There were two theories you could draw from the gradual decline of Buffy the Vampire Slayer. One was that Whedon and his crew were running out of ideas. The other was that they were running out of ideas that could be done in the Buffy format. On watching the intended first episode of Firefly, ‘Serenity’, it becomes clear that only the latter was true. Like any good first episode should be, ‘Serenity’ is packed to the gills with fresh plotting and good characters.

Captain Mal Reynolds helps a ship known as Serenity, leading a band of criminals about a universe regulated by the cold arm of the Alliance. Reynolds was on the losing side of the civil war that granted the Alliance this dominance, and is suitably embittered. In the first episode, the crew take on some new passengers, and find themselves desperately trying to unload wanted cargo for cash — while avoiding the dangers of both the Alliance and the Reavers.

The Reavers are not, however, any creepy kind of alien race. While the show is abundant with every piece of culture the creators could find, there are no alien beings to be seen. Reavers are humans from the outskirts of known space who have been driven homicidally insane, and are feared by everyone in the universe, including even the toughest of our intrepid crew. While I’m normally all in favour of aliens, the decision to make an alien-free science fiction series is a good one in order to both differentiate Firefly from Star Trek, but also to accentuate the show’s key genre — the Western.

Yes, there may not be aliens, but there are horses, and deserts, and really cool old-fashioned looking guns. And the western element also goes some way to explaining where the majority of Firefly‘s drama comes from — tension. The episode moves a bit slower than your average TV show — but I found myself on the edge of my seat repeatedly. This is helped further by the soundless space, which works for Firefly and not against it as it did to Crusade. Perhaps we can hit a general rule here — if your show involves complicated space battles with big explosions — screw phyiscs and make yourself some booms. But if all you’re likely to be doing in space is hiding and running, then no sound will probably work better for you.

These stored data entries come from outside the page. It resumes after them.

{"compound": "InGaAsP(11-20) slab", "space_group": "#156", "system": "film 8.3 angstroms in thickness", "method": "LDA", "conduction band minimum below the vacuum level [eV]": 4.23}
{"compound": "CdZnSe2(11-20) slab", "space_group": "#160", "system": "film 4.1 angstroms in thickness", "method": "HSE06@PBE", "conduction band minimum below the vacuum level [eV]": 3.39}
{"compound": "ZnSiN2 (zinc silicon nitride)", "space_group": "#160", "system": "(11-20) slab, film 6.2 angstroms in thickness", "method": "PBE0@PBE", "conduction band minimum below the vacuum level [eV]": 3.59}
{"compound": "InGaS2", "system": "two-dimensional structure", "method": "LDA", "remark": "doubtful", "conduction band minimum below the vacuum level [eV]": 4.95}
{"compound": "zinc-blende SnGe(110) slab", "system": "slab thickness 6.5 Å, H-passivated", "method": "PBE+SOC", "conduction band minimum below the vacuum level [eV]": 3.64}
{"compound": "GaNO4", "space_group": "I-4", "system": "(100) surface, 6.8 Å film", "method": "PBEsol", "conduction band minimum below the vacuum level [eV]": 4.67}
{"compound": "zinc-blende cadmium(II) selenide(110) slab", "system": "film 8.6 angstroms in thickness", "method": "PBEsol", "conduction band minimum below the vacuum level [eV]": 4.35, "expt.": "CdSe (hexagonal, P63mc): electron affinity 4.95 eV"}
{"compound": "Cd2SeTe(11-20) slab", "space_group": "#156", "system": "film 6.7 angstroms in thickness", "method": "PBE0@PBE", "conduction band minimum below the vacuum level [eV]": 3.31}
{"compound": "ZnS (zinc monosulfide)", "system": "film with its surfaces parallel to the (10-10) planes, around 13 Å in thickness", "method": "HSE06@PBE", "conduction band minimum below the vacuum level [eV]": 3.54}
{"compound": "MoTe4Br", "system": "neutral missing molybdenum atom in a sheet, 36-site supercell", "method": "LDA", "conduction band minimum below the vacuum level [eV]": 4.39}
{"compound": "Sc2InGaO6(10-10) slab", "space_group": "#164", "system": "film 8.7 angstroms in thickness", "method": "PBE", "conduction band minimum below the vacuum level [eV]": 3.70}
{"compound": "GaBN2(11-20) slab", "space_group": "#156", "system": "film 8.6 angstroms in thickness", "method": "PBEsol", "conduction band minimum below the vacuum level [eV]": 3.08}
{"compound": "monoclinic GaAlO3(100) slab", "space_group": "#12", "system": "film 11.7 angstroms in thickness", "method": "PBEsol", "conduction band minimum below the vacuum level [eV]": 3.73}
{"compound": "RbMnBr3 (rubidium manganese tribromide)", "space_group": "#194", "system": "(10-10) slab, film 19.8 angstroms in thickness", "method": "PBE", "conduction band minimum below the vacuum level [eV]": 3.45}
{"compound": "WSeTe", "space_group": "#160", "system": "two-dimensional structure, 1L", "method": "PBE0@PBE", "remark": "doubtful", "conduction band minimum below the vacuum level [eV]": 3.27}
{"compound": "SrCaPCl(110) slab", "space_group": "#123", "system": "film 6.1 angstroms in thickness", "method": "PBEsol", "conduction band minimum below the vacuum level [eV]": 2.58}
{"compound": "InS (indium(II) sulfide)", "system": "two-dimensional structure", "method": "PBE+D3(BJ)", "conduction band minimum below the vacuum level [eV]": 3.67}
{"compound": "BiSbSTe2", "system": "two-dimensional structure", "method": "LDA", "remark": "doubtful", "conduction band minimum below the vacuum level [eV]": 4.29}
{"compound": "Zn2SeS(11-20) slab", "space_group": "#156", "system": "film 9.7 angstroms in thickness", "method": "r2SCAN+rVV10", "conduction band minimum below the vacuum level [eV]": 3.45}
{"compound": "BP (boron monophosphide)", "system": "film with its surfaces parallel to the (110) planes, roughly 10 Å in thickness, outermost P sites occupied by As", "method": "PBEsol", "conduction band minimum below the vacuum level [eV]": 4.81}
{"compound": "GaAlNAs(11-20) slab", "space_group": "#160", "system": "film 3.6 angstroms in thickness", "method": "PBE+D3", "conduction band minimum below the vacuum level [eV]": 3.42}
{"compound": "Ge2SSe", "space_group": "#26", "system": "two-dimensional structure, 2 ML", "method": "HSE06@PBE", "remark": "doubtful", "conduction band minimum below the vacuum level [eV]": 3.37}
{"compound": "Ga3PAsSb(11-20) slab", "space_group": "#156", "system": "film 8.2 angstroms in thickness", "method": "LDA", "conduction band minimum below the vacuum level [eV]": 4.03}
{"compound": "α-quartz beryllium difluoride(0001) slab", "space_group": "#152", "system": "film 7.0 angstroms in thickness", "method": "r²SCAN", "conduction band minimum below the vacuum level [eV]": 2.15}
{"compound": "GaAl3PSb3(010) slab", "space_group": "#8", "system": "film 4.2 angstroms in thickness", "method": "PW91", "conduction band minimum below the vacuum level [eV]": 3.54}
{"compound": "In2GaAlP4", "space_group": "P3m1", "system": "(11-20) surface, 4.0 Å film", "method": "PBEsol", "conduction band minimum below the vacuum level [eV]": 3.63}
{"compound": "Sc2InGaN4(010) slab", "space_group": "#11", "system": "film 7.9 angstroms in thickness", "method": "HSE06", "conduction band minimum below the vacuum level [eV]": 2.83}
{"compound": "SnGeS4", "space_group": "#10", "system": "two-dimensional structure, 2 ML", "method": "PBE+D3(BJ)", "conduction band minimum below the vacuum level [eV]": 5.60}
{"compound": "Hf2ZrS3Se3", "space_group": "#8", "system": "two-dimensional structure, 3 ML", "method": "PBE+D3(BJ)", "conduction band minimum below the vacuum level [eV]": 5.18}
{"compound": "HfZr4O10(100) slab", "space_group": "#87", "system": "film 8.0 angstroms in thickness", "method": "LDA", "conduction band minimum below the vacuum level [eV]": 3.60}
{"compound": "PbI2", "space_group": "Cmce", "system": "sheet, 2 layers", "method": "HSE06@PBE", "conduction band minimum below the vacuum level [eV]": 3.59}
{"compound": "InGaSe2", "space_group": "P3m1", "system": "sheet, 3 layers", "method": "LDA+SOC", "remark": "doubtful", "conduction band minimum below the vacuum level [eV]": 4.87}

Firefly‘s characters also make a good impression. A lot of Whedon’s characters in the past have started as cliches and then been fleshed out later. These ones hit the ground running, for the most part. Mal especially is fantastic — brutal, funny, unreasonable, sensible. Just the kind of contradictions I like in a character, and brilliantly acted to boot. I won’t bother listing all the actors here, but Jewel Staite is amazingly adorable as Kaylee,[ftn] while Sean Maher’s nervous yet brave doctor, Simon, makes a very strong impression.

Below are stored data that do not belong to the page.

First-principles data

compound; system; method; remark; result
F + Ar system (two neutral atoms in free space); state: lowest found, energy reference: free atoms; scalar-relativistic PBE0; not checked against measurements; "interaction energy ΔE_int at 1.4 Å 5.883 eV; interaction energy ΔE_int at 1.5 Å 3.912 eV; interaction energy ΔE_int at 1.6 Å 2.531 eV; interaction energy ΔE_int at 1.8 Å 0.964 eV; interaction energy ΔE_int at 2 Å 0.313 eV; interaction energy ΔE_int at 2.2 Å 0.073 eV"
an isolated pair of neutral Al and Ni atoms; lowest electronic state found, relative to the separate atoms; scalar-relativistic r2SCAN; not checked against measurements; "interaction energy ΔE_int at 0.5 Å 718.4 eV; interaction energy ΔE_int at 0.6 Å 412.7 eV; interaction energy ΔE_int at 0.7 Å 248.2 eV; interaction energy ΔE_int at 0.8 Å 147.1 eV; interaction energy ΔE_int at 0.9 Å 86.64 eV; interaction energy ΔE_int at 1 Å 51.37 eV"
an isolated pair of neutral Ar and Pd atoms; lowest electronic state found, relative to the separate atoms; scalar-relativistic r2SCAN; not checked against measurements; "interaction energy ΔE_int at 2 Å 0.644 eV; interaction energy ΔE_int at 2.2 Å -0.013 eV; interaction energy ΔE_int at 2.4 Å -0.188 eV"
Rh + Tl system (two neutral atoms in free space); state: lowest found, energy reference: free atoms; scalar-relativistic Hartree-Fock; not checked against measurements; "interaction energy ΔE_int at 0.4 Å 8167.5 eV; interaction energy ΔE_int at 0.45 Å 5696.3 eV; interaction energy ΔE_int at 0.5 Å 4094.2 eV; interaction energy ΔE_int at 0.6 Å 2270.0 eV; interaction energy ΔE_int at 0.7 Å 1313.1 eV; interaction energy ΔE_int at 0.8 Å 774.4 eV"
an isolated pair of neutral Ne and Si atoms; lowest electronic state found, relative to the separate atoms; scalar-relativistic CCSD(T); not checked against measurements; "interaction energy ΔE_int at 0.35 Å 942.4 eV; interaction energy ΔE_int at 0.4 Å 674.0 eV; interaction energy ΔE_int at 0.45 Å 500.7 eV; interaction energy ΔE_int at 0.5 Å 385.7 eV; interaction energy ΔE_int at 0.6 Å 249.9 eV; interaction energy ΔE_int at 0.7 Å 149.1 eV"
Ar + Cu system (two neutral atoms in free space); state: lowest found, energy reference: free atoms; scalar-relativistic r2SCAN; not checked against measurements; "interaction energy ΔE_int at 1.8 Å 1.671 eV; interaction energy ΔE_int at 2 Å 0.638 eV; interaction energy ΔE_int at 2.2 Å 0.256 eV; interaction energy ΔE_int at 2.4 Å 0.110 eV; interaction energy ΔE_int at 2.6 Å 0.048 eV; interaction energy ΔE_int at 2.8 Å 0.017 eV"
Ti + Ir system (two neutral atoms in free space); state: lowest found, energy reference: free atoms; scalar-relativistic MP2; not checked against measurements; interaction energy ΔE_int at 0.9 Å 221.2 eV
Na + Os system (two neutral atoms in free space); state: lowest found, energy reference: free atoms; scalar-relativistic r2SCAN; not checked against measurements; "interaction energy ΔE_int at 0.6 Å 667.0 eV; interaction energy ΔE_int at 0.7 Å 386.5 eV; interaction energy ΔE_int at 0.8 Å 237.7 eV"
an isolated pair of neutral Ru and Pd atoms; lowest electronic state found, relative to the separate atoms; scalar-relativistic LDA; not checked against measurements; "interaction energy ΔE_int at 0.35 Å 8077.9 eV; interaction energy ΔE_int at 0.4 Å 5535.8 eV; interaction energy ΔE_int at 0.45 Å 3930.6 eV; interaction energy ΔE_int at 0.5 Å 2890.1 eV; interaction energy ΔE_int at 0.6 Å 1647.2 eV; interaction energy ΔE_int at 0.7 Å 955.3 eV"
P + Hf system (two neutral atoms in free space); state: lowest found, energy reference: free atoms; scalar-relativistic CCSD(T); "not checked against measurements; lacks spin-orbit coupling, which matters here; less sure, as one determinant describes the pair poorly"; "interaction energy ΔE_int at 1.2 Å 49.17 eV; interaction energy ΔE_int at 1.3 Å 31.77 eV"
B + Y system (two neutral atoms in free space); state: lowest found, energy reference: free atoms; scalar-relativistic Hartree-Fock; not checked against measurements; "interaction energy ΔE_int at 0.4 Å 843.6 eV; interaction energy ΔE_int at 0.45 Å 612.6 eV; interaction energy ΔE_int at 0.5 Å 455.8 eV; interaction energy ΔE_int at 0.6 Å 268.8 eV; interaction energy ΔE_int at 0.7 Å 167.0 eV; interaction energy ΔE_int at 0.8 Å 104.7 eV"
Fe + Sb system (two neutral atoms in free space); state: lowest found, energy reference: free atoms; scalar-relativistic CCSD(T); not checked against measurements; "interaction energy ΔE_int at 1.6 Å 11.38 eV; interaction energy ΔE_int at 1.8 Å 3.872 eV; interaction energy ΔE_int at 2 Å 0.653 eV; interaction energy ΔE_int at 2.2 Å -0.662 eV"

The only real tragedy of this tense, beautiful episode is that it wasn’t transmitted where it should have been — at the start of the show. In fact, American viewers got to see it last. “Last is kinda like first… it just comes a bit later,” comments Tim Minear in the next episode’s[ftn] commentary, quietly avoiding calling Fox idiots for not liking this episode and insisting on a new first story written in a weekend. But they are. Because this would have been one of the best first episodes of a series ever.

Footnotes

  1. Did Crusade suck? Only in the sense that it had godawful dialogue, some woeful acting, and the most pathetic musical score in the history of TV.
  2. Canadian as it turns out — no wonder. And 22 years old. Get me a plane, I’m going back.
  3. ‘The Train Job’, not such a good episode really. More on that later though.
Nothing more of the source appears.